5th Sunday of Lent, Year A
Another Kind of Temptation for Jesus?
Jesus waits two days before He goes to his friend Lazarus who is dying. Jesus knows the situation is dire. He knows that through Him, God can save Lazarus. Yet, Jesus still waits two days. Then when He gets there and learns that Lazarus has died, “Jesus wept” (v.35).
Why does Jesus get upset? It’s not exactly a surprise. Lazarus’s dying is the natural consequence of Jesus’s delay. It’s like missing a deadline despite being reminded of it and then crying when you can’t participate in the event. It’s not exactly a surprise. It’s a natural consequence.
Jesus’s humanity and His divinity are wrapped up tight in this event. They are inseparable; here He is both human and divine and experiences all the messiness that duality entails.
Jesus waits to go to His friend because by waiting for the time to be right, God’s power and authority will shine in “glory” (v.4) in ways it wouldn’t if Lazarus were healed before death. In raising Lazarus from the dead, Jesus establishes Himself as divine. If anyone has become inured to Jesus’s healing miracles and doesn’t find them as amazing now, Lazarus’s raising would turn that notion on its head. Jesus’s hand in Lazarus’s emergence from the tomb demonstrates His divinity. But Lazarus has to be good and dead for that shake-up to happen.
Yet, still Jesus waited to go. He could have gone immediately and still waited to perform the miracle. Surely that would have accomplished the same thing. Then he could have been with Lazarus and his sisters while Lazarus died. He could have held their hands. After all, the gospels demonstrate again and again that presence and touch, the simple act of being there is often all that’s required. After Lazarus’s death, then Jesus could have waited two days to perform the miracle. Surely that would have gotten God the same amount of bang for His buck.
But He didn’t. Jesus waited two days to go to Bethany, to go to His friends. I wonder if He waited in part because He knew if He went, He would be consumed by grief? He might not be able to keep from begging God to save His friend. Maybe He knew He couldn’t stand to watch them suffer. Even though Jesus surely knows that He’s about to bring Lazarus back, He weeps upon learning of his friend’s death. He loves Lazarus. He loves Lazarus’s sisters, Mary and Martha. He loves us all, but these people in particular were His special friends. Because Jesus had special friends while He lived here on earth. After all, Jesus was human. And humans want to do all they can for their friends.

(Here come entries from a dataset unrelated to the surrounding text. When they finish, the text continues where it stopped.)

CoNiCuAl₃ in Pm, -1.5% (010) biaxial strain
functional: GGA-PBE
magnetization M: 0.10 μB/atom

Gd₄PtPb in F4̄3m
functional: PBE+U
magnetization M: 5.04 μB/atom

CoFe in I4₁/amd
functional: GGA-PBE
magnetization M: 1.99 μB/atom
expt.: CoFe (ordered CsCl type, Pm-3m): saturation moment per atom 2.5 μB (298 K, atomically ordered, approximate value)

Fe3Ge in Fm-3m
functional: RPBE
magnetization M: 1.54 μB/atom
expt.: saturation moment per atom 1.323 μB (saturation magnetisation)

Li₂MnF₆ in P3̄1c, uniaxial strain ε = +4.5% along [0001]
functional: PBEsol+U
magnetization M: 0.33 μB/atom

VHfTaSe₆ in P3m1
functional: PBE+D3(BJ)
magnetization M: 0.12 μB/atom

MnPbSTe in R3m
functional: GGA-PBE
remark: not the ground state
magnetization M: 1.25 μB/atom

La2FeAlO6 in P4/mmm
functional: GGA-PBE
remark: doubtful
magnetization M: 0.24 μB/atom

Ni₂Ge in P6₃/mmc, in the unit cell of Pt₂Ge
functional: GGA-PBEsol
magnetization M: 0.00 μB/atom

tetragonal perovskite SrRuO₃ in I4/mcm, uniaxial strain ε = +2.4% along [100]
functional: AM05
magnetization M: 0.31 μB/atom
expt.: SrRuO3 (Pnma): net moment 0.324 μB/atom (roughly, extrapolated to 0 K, by SQUID magnetometry, on a single crystal)

K₂InMnF₆ in Fm3̄m
functional: PBE+U
magnetization M: 0.44 μB/atom

CrNbF6 in I4/mmm, +4.5% biaxial strain in the (001) plane
functional: PBE+U
magnetization M: 0.38 μB/atom

CoCu in Pm3̄m, at 10 GPa
functional: GGA-PBEsol
magnetization M: 0.71 μB/atom

TiMnSn₄ in P6₂22
functional: GGA-PBE
magnetization M: 0.42 μB/atom

Mn6SiSnC2 in P4/mmm, +2.4% biaxial strain in the (001) plane
functional: GGA-PBEsol
magnetization M: 0.59 μB/atom

Cs₄V₅O₁₂ in P3̄m1
functional: PBE+U
magnetization M: 0.24 μB/atom

ReMoSSe₃ in P3m1
functional: r2SCAN meta-GGA
magnetization M: 0.16 μB/atom

cubic perovskite LaFeO₃, at 2 GPa
functional: TPSS
magnetization M: 0.56 μB/atom
expt.: LaFeO3 (orthorhombic perovskite, Pnma) at ambient pressure: saturation moment per atom 0.0088 μB (single crystal, in a saturating field, weak ferromagnetic moment of canted antiferromagnet, bulk)

BaMn₃Sn₆ in Cmcm
functional: GGA-PBE
magnetization M: 0.24 μB/atom

cubic perovskite SrCoO₃, (001)-plane biaxial strain: +1%, cell clamped out of plane
functional: RPBE
magnetization M: 0.48 μB/atom
expt.: unstrained SrCoO3 (cubic perovskite, Pm-3m): saturation moment per atom 0.5 μB

Pb₂FeNbO₆ in P4/mmm, +0.8% (001) biaxial strain
functional: GGA-PBEsol
magnetization M: 0.34 μB/atom

CoNiB in Ima2, -0.8% (001) biaxial strain
functional: GGA-PBEsol
magnetization M: 0.09 μB/atom

TaCoGe in P4/nmm, in the unit cell of TaPdGe
functional: GGA-PBE
magnetization M: 0.27 μB/atom

Ti2NbVS8 in Pmmm, +4.5% shear strain between [010] and [100]
functional: HSE06 hybrid DFT
magnetization M: 0.12 μB/atom

TiScO₃ in R3c
functional: GGA-PBEsol
magnetization M: 0.18 μB/atom

Heusler MnCo₂Si in Fm3̄m
functional: r2SCAN meta-GGA
magnetization M: 1.25 μB/atom
expt.: saturation moment per atom 1.225 μB

fcc Co
functional: GGA-PBE
magnetization M: 1.61 μB/atom
expt.: saturation moment per atom 1.7 μB (fcc, bulk phase value)

Ca2IrNiO6 in P21/c
functional: r2SCAN meta-GGA
magnetization M: 0.05 μB/atom

K₂VCrF₈ in P2/c
functional: PBE+U
magnetization M: 0.42 μB/atom

CrCuSeTe in P3m1
functional: DFT-LDA
magnetization M: 0.76 μB/atom

Ba2TiMoS6 in P-3m1
functional: DFT-LDA
magnetization M: 0.00 μB/atom

GdYPt2Sn2 in R3m, on the lattice of GdYPt2Bi2
functional: GGA-PBEsol
magnetization M: 1.25 μB/atom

Jesus was tempted by the devil in the desert and seemingly easily brushed those temptations away. But maybe it’s possible that Lazarus presented a different kind of temptation—the temptation to protect those He loves. Maybe Jesus knew distance was needed to do the work God had sent Him to do. Being both human and divine, Jesus had the wisdom to combat both lures that would point Him away from God. How lucky we are to have His example to try to emulate!